Originally Posted by
ohaiyo
I checked the house I grew up in, and its property taxes are the same from when it was first sold in 1974 (or whatever the upper adjustment based on prop 13 has limited it to). It has never been sold by the original owner. They pay $2,300/yr in taxes and homes in that neighborhood rent for $5,000 - $8,000 per month. That's a net difference of between $57,000 and $90,000+ (every year) that those owners reap due to a law that gives them leverage which is not available to other people. In other words: it gives them legal, permanent arbitrage.

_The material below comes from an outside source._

Task: estimate the ML-DFT (r2SCAN) result for ScMnCrIr (space group P4/mmm).
Answer: DOS(EF) (with SOC) 0.41 per eV per atom

Q: What does ML-r²SCAN shifted to the HSE06 gap give for C4H7N3O4S (space group C2/m)?
A: The photon energy hν at the 1 per micron onset of direct absorption is 4.9 eV.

And while it's true that you identify the loophole has been "closed" for rental properties, if you dig into specific properties and look at a random sample, you will notice that a non-trival number of homes' legal owners are trusts - i.e. ownership entities that undergo no reassessment - ever. So while some rental homes may be reassessed, in practicality it is far, far short of "all." The guilded class knows what they are doing.
I don’t know enough about how property trusts are structured to have an educated opinion on that but it looks like a loophole that should be closed.
Houses are reassessed in ca. 2% annual max increase. You could simply increase that 2% over time making prop 13 irrelevant approaching 100% at some point in the future so it doesn’t take 75 years for the tax to double. That way folks will know thier max tax numbers in retirement. It solves most transition off prop 13 issues. Rent will be going up. No more cheap rentals because the owner has no mortgage and cheap tax.
Never thought I would be discussing ways to increase my taxes but I do agree with alot of the negative consequences posts.